I was in the middle of taking a bath in my backyard when suddenly I heard Auntie: “Fatoumata! Attaya?”
I looked up to see her already halfway down the long path from my back door to my “bathroom” with a glass of attaya in her hand. (Apparently, I forgot to lock my front door and she let herself in as usual.) She seemed completely unfazed by the fact that I was, I don’t know, taking a bath! She walked right up to me and gave me the glass of hot tea.
“Auntie! I’m taking a bath!” I said in Jola.
“Are you going to drink it or not?” she replied as she rolled her eyes.
I drank the tea, gave her back the glass and she walked out as if there was nothing strange about our interaction.

One day when my sisters and I were hanging out in my house, Auntie suddenly stood up and said: “Whatever, I’m going” in perfect English and then walked out while flipping back her hair. These were her first English words and we have no idea how she learned them.

Any time Auntie comes in my house she immediately picks up my broom and starts sweeping.
“Auntie, I literally just swept … three times,” I tell her.
“Ha!” she always laughs while continuing to sweep. “Look! Look, at this,” she shouts while pointing to dirt she manages to sweep anyway.
“I know! I really did just sweep, but it is always dusty here,” I reply.
Auntie will then roll her eyes and go to shake the dust pan outside.
· · · ·
Exercise objective: According to the text about Auntie, what does she immediately pick up any time she comes into the narrator's house?

Data section:
· · · ·
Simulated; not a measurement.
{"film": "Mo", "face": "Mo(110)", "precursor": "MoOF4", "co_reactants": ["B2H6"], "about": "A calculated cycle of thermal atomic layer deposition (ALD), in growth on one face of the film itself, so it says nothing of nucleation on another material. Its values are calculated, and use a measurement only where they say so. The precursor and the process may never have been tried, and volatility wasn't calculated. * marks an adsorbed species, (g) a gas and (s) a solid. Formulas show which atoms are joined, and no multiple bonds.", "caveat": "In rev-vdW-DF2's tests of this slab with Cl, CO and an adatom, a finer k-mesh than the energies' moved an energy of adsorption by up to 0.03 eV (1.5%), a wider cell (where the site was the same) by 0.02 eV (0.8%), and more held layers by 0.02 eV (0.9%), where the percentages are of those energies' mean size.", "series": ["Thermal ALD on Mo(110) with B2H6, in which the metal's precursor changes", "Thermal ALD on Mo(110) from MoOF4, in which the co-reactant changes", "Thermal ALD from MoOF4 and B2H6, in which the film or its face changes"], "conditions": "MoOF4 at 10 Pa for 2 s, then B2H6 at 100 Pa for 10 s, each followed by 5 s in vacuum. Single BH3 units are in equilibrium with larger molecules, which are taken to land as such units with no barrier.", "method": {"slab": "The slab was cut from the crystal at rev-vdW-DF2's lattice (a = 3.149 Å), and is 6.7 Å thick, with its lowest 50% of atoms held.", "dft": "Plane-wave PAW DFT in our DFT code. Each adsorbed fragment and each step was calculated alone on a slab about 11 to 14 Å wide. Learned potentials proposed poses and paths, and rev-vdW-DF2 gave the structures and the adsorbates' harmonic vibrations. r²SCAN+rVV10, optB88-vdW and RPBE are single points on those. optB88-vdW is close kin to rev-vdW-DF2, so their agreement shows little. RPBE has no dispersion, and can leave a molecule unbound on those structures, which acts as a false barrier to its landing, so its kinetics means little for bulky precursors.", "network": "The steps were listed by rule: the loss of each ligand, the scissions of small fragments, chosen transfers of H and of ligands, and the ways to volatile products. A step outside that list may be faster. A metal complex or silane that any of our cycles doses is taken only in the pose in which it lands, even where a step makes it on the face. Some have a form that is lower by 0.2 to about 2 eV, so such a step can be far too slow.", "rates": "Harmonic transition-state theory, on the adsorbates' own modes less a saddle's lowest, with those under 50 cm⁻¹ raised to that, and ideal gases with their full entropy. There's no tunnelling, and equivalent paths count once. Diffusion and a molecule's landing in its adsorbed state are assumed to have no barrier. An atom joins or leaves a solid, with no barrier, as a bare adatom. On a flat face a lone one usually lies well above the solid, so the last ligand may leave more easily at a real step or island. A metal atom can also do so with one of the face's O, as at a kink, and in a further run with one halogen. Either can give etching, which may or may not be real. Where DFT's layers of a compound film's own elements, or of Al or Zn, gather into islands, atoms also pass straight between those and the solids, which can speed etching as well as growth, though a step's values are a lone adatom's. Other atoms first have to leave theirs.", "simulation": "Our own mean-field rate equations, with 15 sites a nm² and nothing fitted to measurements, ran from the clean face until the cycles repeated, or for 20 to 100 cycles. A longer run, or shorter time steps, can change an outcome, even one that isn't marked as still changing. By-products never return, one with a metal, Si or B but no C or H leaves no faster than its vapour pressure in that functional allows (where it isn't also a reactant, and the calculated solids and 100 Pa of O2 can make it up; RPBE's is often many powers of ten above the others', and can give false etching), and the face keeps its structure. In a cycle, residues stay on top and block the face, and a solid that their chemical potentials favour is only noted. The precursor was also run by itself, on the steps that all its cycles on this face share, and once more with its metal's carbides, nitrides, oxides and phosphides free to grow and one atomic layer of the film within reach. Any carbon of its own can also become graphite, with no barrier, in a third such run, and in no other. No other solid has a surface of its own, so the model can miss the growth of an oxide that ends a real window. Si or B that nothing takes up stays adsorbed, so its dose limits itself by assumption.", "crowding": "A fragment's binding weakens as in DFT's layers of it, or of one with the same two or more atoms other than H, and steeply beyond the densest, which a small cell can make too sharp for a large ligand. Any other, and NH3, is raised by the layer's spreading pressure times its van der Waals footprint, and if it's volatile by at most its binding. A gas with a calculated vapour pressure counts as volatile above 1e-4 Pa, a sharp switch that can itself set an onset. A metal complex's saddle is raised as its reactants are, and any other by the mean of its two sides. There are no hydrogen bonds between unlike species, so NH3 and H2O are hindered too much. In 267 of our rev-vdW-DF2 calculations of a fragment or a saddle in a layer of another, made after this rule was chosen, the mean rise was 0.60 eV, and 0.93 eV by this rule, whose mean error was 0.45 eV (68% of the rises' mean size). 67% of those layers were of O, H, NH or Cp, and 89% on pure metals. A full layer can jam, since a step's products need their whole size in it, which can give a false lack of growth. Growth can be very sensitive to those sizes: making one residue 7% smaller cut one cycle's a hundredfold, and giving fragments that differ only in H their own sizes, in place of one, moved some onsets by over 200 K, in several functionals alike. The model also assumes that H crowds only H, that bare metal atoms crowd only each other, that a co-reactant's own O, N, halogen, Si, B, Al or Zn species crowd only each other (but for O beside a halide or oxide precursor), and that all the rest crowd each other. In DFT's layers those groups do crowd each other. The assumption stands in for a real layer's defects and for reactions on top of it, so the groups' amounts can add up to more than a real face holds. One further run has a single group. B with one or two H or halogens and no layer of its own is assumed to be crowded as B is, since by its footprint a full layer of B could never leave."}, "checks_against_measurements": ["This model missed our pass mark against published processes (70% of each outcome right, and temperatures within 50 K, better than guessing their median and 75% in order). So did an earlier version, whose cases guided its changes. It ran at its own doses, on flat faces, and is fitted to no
· · · ·
Answer box: The narrator's broom.